Russian missile strikes in the southern city of Zaporizhzhia left one person dead and five others wounded, Ukrainian officials said. Officials in the separatist-controlled city of Donetsk said Ukrainian shelling killed at least five people.

Demonstrating that neither side was ready to ease up or pause the fighting, the exchange of fire came hours after the two sides made a major prisoner swap and the day after Russian President Vladimir Putin called up reserve troops to supplement his forces.

Kyrylo Tymoshenko, the deputy of the Ukrainian president's office, said a hotel in the central part of Zaporizhzhia was struck and rescuers were trying to free people trapped in the rubble.

The governor of the Zaporizhzhia region, Oleksandr Starukh said Russian forces targeted infrastructure facilities and also damaged nearby apartment buildings. The region is one of four where officials installed by Moscow plan to hold referendums starting Friday on becoming part of Russia, but the city itself is in Ukrainian hands.

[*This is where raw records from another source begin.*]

PBEsol+DMFT run on WV3 [Fm-3m, No. 225] finished: maximum long-time d-shell magnetic moment in the paramagnetic phase = 0.399 μB, max. d-shell μ_inst = 1.926 μB, quasiparticle mass enhancement factor m*/mb = 1.282
DFT (PBEsol) run on MnCr3Al2B4 [Cm] finished: polycrystalline longitudinal sound velocity = 9.455 km s⁻¹, aggregate shear-wave velocity VS = 5.850 km s⁻¹, θD from the mean sound velocity = 919.1 K
DFT (PBEsol) run on ScLiCs2Cl6 [Fm-3m, No. 225] finished: V/N = 26 Å^3/atom [observed: ScLiCs2Cl6 (R-3m): volume = 27.66 Å³/atom (diffraction)]
r2SCAN meta-GGA run on Hg3WN4 [I-42m] finished: V/N = 16 Å^3/atom
B3LYP run on CuLi2RbSe2 [I4mm, No. 107] finished: onset of the high-absorption region (α ≥ 10/μm) = 4.586 eV, R(589 nm) = 12.78 %, n(589 nm) = 2.113, absorption index k at 589 nm = 0.000, n(193 nm) = 2.724, absorption index k at 193 nm = 1.712
DFT-LDA run on Ag2GeMoN4 [I-4, No. 82] finished: conduction-band effective mass = 0.84 mₑ
r²SCAN+rVV10 run on CoZrGe2 [P4/nmm, No. 129] finished: V/N = 16 Å^3/atom
PET-OMat-S+D3(BJ) (machine-learned potential) run on trigonal Se, biaxially strained by +3% in the (0001) plane finished: lattice thermal conductivity (κxx + κyy + κzz)/3 at 300 K = 1.952 W/m·K, 300 K lattice thermal conductivity (LTC) transverse to the c axis = 1.005 W/m·K, c-axis lattice thermal conductivity at 300 K = 3.845 W/m·K, Tr(κL)/3 at 300 K with zero isotopic mass variance = 1.989 W/m·K [observed: unstrained Se (P3221): thermal conductivity = 4.52 W/(m K) (along c, 300 K, recommended value from a compilation of measurements); unstrained Se (gray (trigonal), P3121): thermal conductivity = 1.31 W/(m K) (in the basal plane, 298 K); unstrained Se (hexagonal, P3121): thermal conductivity = 0.02 W/(cm K) (300 K)]
DFT (PBEsol) run on NiNa2O2 [P-3m1, No. 164] finished: V/N = 14 Å^3/atom [observed: NiNa2O2 (Cmc21): volume = 11.84 Å³/atom (diffraction)]
PET-MAD-S 1.6 (machine-learned potential) run on ordered Sc0.25Al0.75N [R3m, No. 160], biaxially strained by +0.75% in the (0001) plane finished: ΔE vs. the undeformed cell = 1.627 meV/atom, average in-plane stress (tensile positive) = 3.049 GPa
r²SCANh run on ordered Ge0.125Si0.875 [Cmm2, No. 35] finished: calculated Eg = 0.8 eV
r2SCAN meta-GGA run on GaAl4N4As [Imm2, No. 44] finished: electronic density of states near the Fermi level (within about 0.2 eV) = 0.099 states/eV per atom
HSE06 hybrid DFT run on AlZnRh2 [Fm-3m, No. 225], -1% uniaxial strain parallel to [001] (remark: without LO-TO splitting) finished: highest phonon wavenumber at q = 0 (without LO–TO splitting) = 305 cm⁻¹
r2SCAN meta-GGA run on TiSi2O6 [C2, No. 5] finished: θD from the mean sound velocity = 414.1 K
r2SCAN meta-GGA run on Al2ScPd3 [P4/mmm] finished: c-axis resistivity scaling figure of merit (ρ0λ) = 20.20 10⁻¹⁶ Ω m²
rVV10 run on CdI2-type VI2, +1.5% uniaxial strain parallel to [1-100] finished: net magnetization = 1.0 Bohr magnetons per atom
DFT (PBEsol) run on ordered Cs0.25Li0.75Br [Pm-3m, No. 221] finished: Voigt–Reuss–Hill shear modulus = 8.94 GPa, isotropic Young's modulus in the Voigt–Reuss–Hill (VRH) scheme = 23.14 GPa, max. Γ phonon freq. (computed cell) = 186.0 cm⁻¹, Voigt-Reuss-Hill Poisson ratio ν_VRH = 0.294, polycrystalline longitudinal sound velocity = 3.115 km s⁻¹, aggregate shear-wave velocity VS = 1.681 km s⁻¹
DFT (PBEsol) run on Rb4Pd2AsP3 [Pm] finished: incompressibility = 23 GPa
r2SCAN meta-GGA run on Ni2FeMn3 [P4/mmm, No. 123], biaxially strained by -1.5% in the (110) plane finished: lowest Γ-point phonon frequency excluding acoustic modes (imaginary reported as negative) = 145.3 cm⁻¹
DFT (PBEsol) run on TiPtZn [Cmcm] finished: ρ(300 K) = 52 uOhm cm
MVS run on RbIrS2 [R3m] finished: calculated minimum vertical band gap = 2.225 eV
PET-OMAD-S+D3(BJ) (machine-learned potential) run on ordered ZnS0.5Te0.5 [R3m, No. 160], biaxially strained by +3% in the (10-10) plane finished: ΔE vs. the undeformed cell = 13.50 meV/atom, average in-plane stress (tensile positive) = 3.132 GPa
MACE-MPA-0 (machine-learned potential) run on Bi2Ba5OS [P4/mmm, No. 123] finished: incompressibility = 30 GPa
TASK run on SnGeS4 [P-42c], on the lattice of SnGeSe4 finished: calculated Eg = 2.0 eV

Meanwhile, the mayor of the separatist-controlled city of Donetsk, Alexei Kulemzin, said at least five people were killed when Ukrainian shelling Thursday hit a covered market and a passenger minibus.

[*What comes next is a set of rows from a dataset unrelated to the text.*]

Formula, Space group, Case, Theory, Result
AgCuB2S4, #82, "+2.4% biaxial strain in the (100) plane, other dimensions held", DFT-PBEsol, "E_strain 12.60 meV atom⁻¹; average in-plane normal stress (+ tensile, − compressive) 5.418 GPa"
MgIn2SeS3, P1, +3.6% uniaxial strain along [100], DFT-PBEsol, "E_strain 2.187 meV atom⁻¹; uniaxial stress (+ tensile, − compressive) 0.802 GPa"
PtNb, #38, -0.5% uniaxial strain along [001], PET-MAD-S 1.6 (machine-learned potential), "E_strain 0.230 meV atom⁻¹; uniaxial stress (+ tensile, − compressive) -0.827 GPa"
Ba3B2Ti3O12, #189, "+1.6% biaxial strain in the (0001) plane, other dimensions held", DFT-r2SCAN, "E_strain 6.812 meV atom⁻¹; average in-plane normal stress (+ tensile, − compressive) 5.080 GPa"
AlBP2, #115, +0.5% biaxial strain in the (001) plane, MS2, "E_strain 0.520 meV atom⁻¹; average in-plane normal stress (+ tensile, − compressive) 1.112 GPa"
MgCsRbBrCl3, #107, "+3% biaxial strain in the (001) plane, other dimensions held", PBEsol+D3(BJ)+SOC, "E_strain 9.034 meV atom⁻¹; average in-plane normal stress (+ tensile, − compressive) 1.532 GPa"
Ga6Se5S, P3m1, "+2.4% uniaxial strain along [1-100], other dimensions held", rVV10, "E_strain 3.839 meV atom⁻¹; uniaxial stress (+ tensile, − compressive) 1.999 GPa"
GaScN2, #166, +1.6% uniaxial strain along [11-20], MACE-MPA-0 (machine-learned potential), "E_strain 1.962 meV atom⁻¹; uniaxial stress (+ tensile, − compressive) 3.633 GPa"
laitakarite (Bi4Se3), -, "+3% biaxial strain in the (0001) plane, other dimensions held", GFN1-xTB (tight binding), "E_strain 24.29 meV atom⁻¹; average in-plane normal stress (+ tensile, − compressive) 4.316 GPa"
skippenite (Bi2Se2Te), R-3m, "+1.5% biaxial strain in the (0001) plane, other dimensions held", PET-OMat-S+D3(BJ) (machine-learned potential), "E_strain 3.755 meV atom⁻¹; average in-plane normal stress (+ tensile, − compressive) 1.272 GPa"
silicon monophosphide (SiP), #164, -1% biaxial strain in the (0001) plane, PET-OMat-S+D3(BJ) (machine-learned potential), "E_strain 2.222 meV atom⁻¹; average in-plane normal stress (+ tensile, − compressive) -1.930 GPa"
Zn3CdO4, #160, -0.8% biaxial strain in the (11-20) plane, r2SCAN+D3(BJ)-ATM, "E_strain 0.965 meV atom⁻¹; average in-plane normal stress (+ tensile, − compressive) -1.498 GPa"
6H-carborundum, #186, "+1% biaxial strain in the (10-10) plane, other dimensions held", PET-MAD-S 1.6 (machine-learned potential), "E_strain 3.392 meV atom⁻¹; average in-plane normal stress (+ tensile, − compressive) 5.146 GPa"
Sb2S2Te, #166, -1.5% biaxial strain in the (0001) plane, optB86b-vdW, "E_strain 3.456 meV atom⁻¹; average in-plane normal stress (+ tensile, − compressive) -1.372 GPa"
HgTe, P42/mnm, "+1.5% biaxial strain in the (001) plane, other dimensions held", SevenNet-0 (machine-learned potential), "E_strain 3.001 meV atom⁻¹; average in-plane normal stress (+ tensile, − compressive) 0.801 GPa"
Ga2InN3, #119, +3% uniaxial strain along [001], DFT-r2SCAN, "E_strain 5.433 meV atom⁻¹; uniaxial stress (+ tensile, − compressive) 4.798 GPa"
GaInSeTe, #156, -1% biaxial strain in the (0001) plane, rVV10, "E_strain 1.436 meV atom⁻¹; average in-plane normal stress (+ tensile, − compressive) -0.746 GPa"
gallium monoarsenide (GaAs), -, +2.25% shear strain between [001] and [110], DFT-PBEsol, E_strain 1.969 meV atom⁻¹; stress in shear 1.238 GPa
Zr2TiS2Se4, #12, +0.75% biaxial strain in the (010) plane, rVV10, "E_strain 0.701 meV atom⁻¹; average in-plane normal stress (+ tensile, − compressive) 0.625 GPa"
Ga4InP5, #160, +2% uniaxial strain along [0001], MACE-MPA-0 (machine-learned potential), "E_strain 3.309 meV atom⁻¹; uniaxial stress (+ tensile, − compressive) 2.402 GPa"
beta-beryllium monoxide, -, +1.2% biaxial strain in the (001) plane, DFT-r2SCAN, "E_strain 2.462 meV atom⁻¹; average in-plane normal stress (+ tensile, − compressive) 5.044 GPa"
BC8 elemental silicon, -, -2.4% biaxial strain in the (001) plane, DFT-PBEsol, "E_strain 12.71 meV atom⁻¹; average in-plane normal stress (+ tensile, − compressive) -4.995 GPa"
B1 cadmium monoxide, -, -1.6% biaxial strain in the (001) plane, DFT-r2SCAN, "E_strain 4.939 meV atom⁻¹; average in-plane normal stress (+ tensile, − compressive) -3.959 GPa; electronic density of states near the Fermi level (within about 0.2 eV) 0.038 states/eV per atom"
Zn2Mg3O5, #166, +1.6% biaxial strain in the (0001) plane, DFT-PBEsol, "E_strain 5.089 meV atom⁻¹; average in-plane normal stress (+ tensile, − compressive) 5.524 GPa"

Just hours before Thursday's attacks, a high-profile prisoner swap saw 215 Ukrainian and foreign fighters exchanged — 200 of them for a single person, an ally of Putin's. Kremlin spokesman Dmitry Peskov wouldn’t confirm if the Putin ally - pro-Russian Ukrainian opposition leader Viktor Medvedchuk - was part of the swap.

Among the freed fighters were Ukrainian defenders of a steel plant in Mariupol during a long Russian siege and 10 foreigners, including five British nationals and two U.S. military veterans, who had fought with Ukrainian forces.

A video on the BBC news website Thursday showed two of the released British men, Aiden Aslin and Shaun Pinner, speaking inside a plane. It said they had arrived in Riyadh, Saudi Arabia.

“We just want to let everyone know that we’re now out of the danger zone and we’re on our way home to our families,” Aslin said in the video, as Pinner added: “By the skin of our teeth.”

The speed with which the Russian missile attack came after the swap suggested that the Kremlin was seeking to dispel any notion of weakness or waning determination to achieve its war aims following recent battlefield losses and setbacks that gravely undercut the aura of Russian military might.

Those losses culminated Wednesday in Putin's order for a partial mobilization of reservists to bolster his forces in Ukraine. The order sparked rare protests in Russia and was derided in the West as an act of weakness and desperation.

The partial call-up was short on details, raising concerns about a broader draft that sent some Russians scrambling to buy plane tickets to flee the country.

Peskov, the Kremlin spokesman, said the mobilization was needed because Russia was “de facto facing all of NATO,” a reference to the military aid and other support that alliance members have provided to Ukraine.

A senior Kremlin official on Thursday repeated Putin's threat to use nuclear weapons if Russian territory comes under attack.

Dmitry Medvedev, deputy head of Russia’s Security Council, said on his messaging app channel Thursday that strategic nuclear weapons are one of the options to safeguard Russian-controlled territories in eastern and southern Ukraine. The remark appeared to serve as a warning that Moscow could also target Ukraine’s Western allies.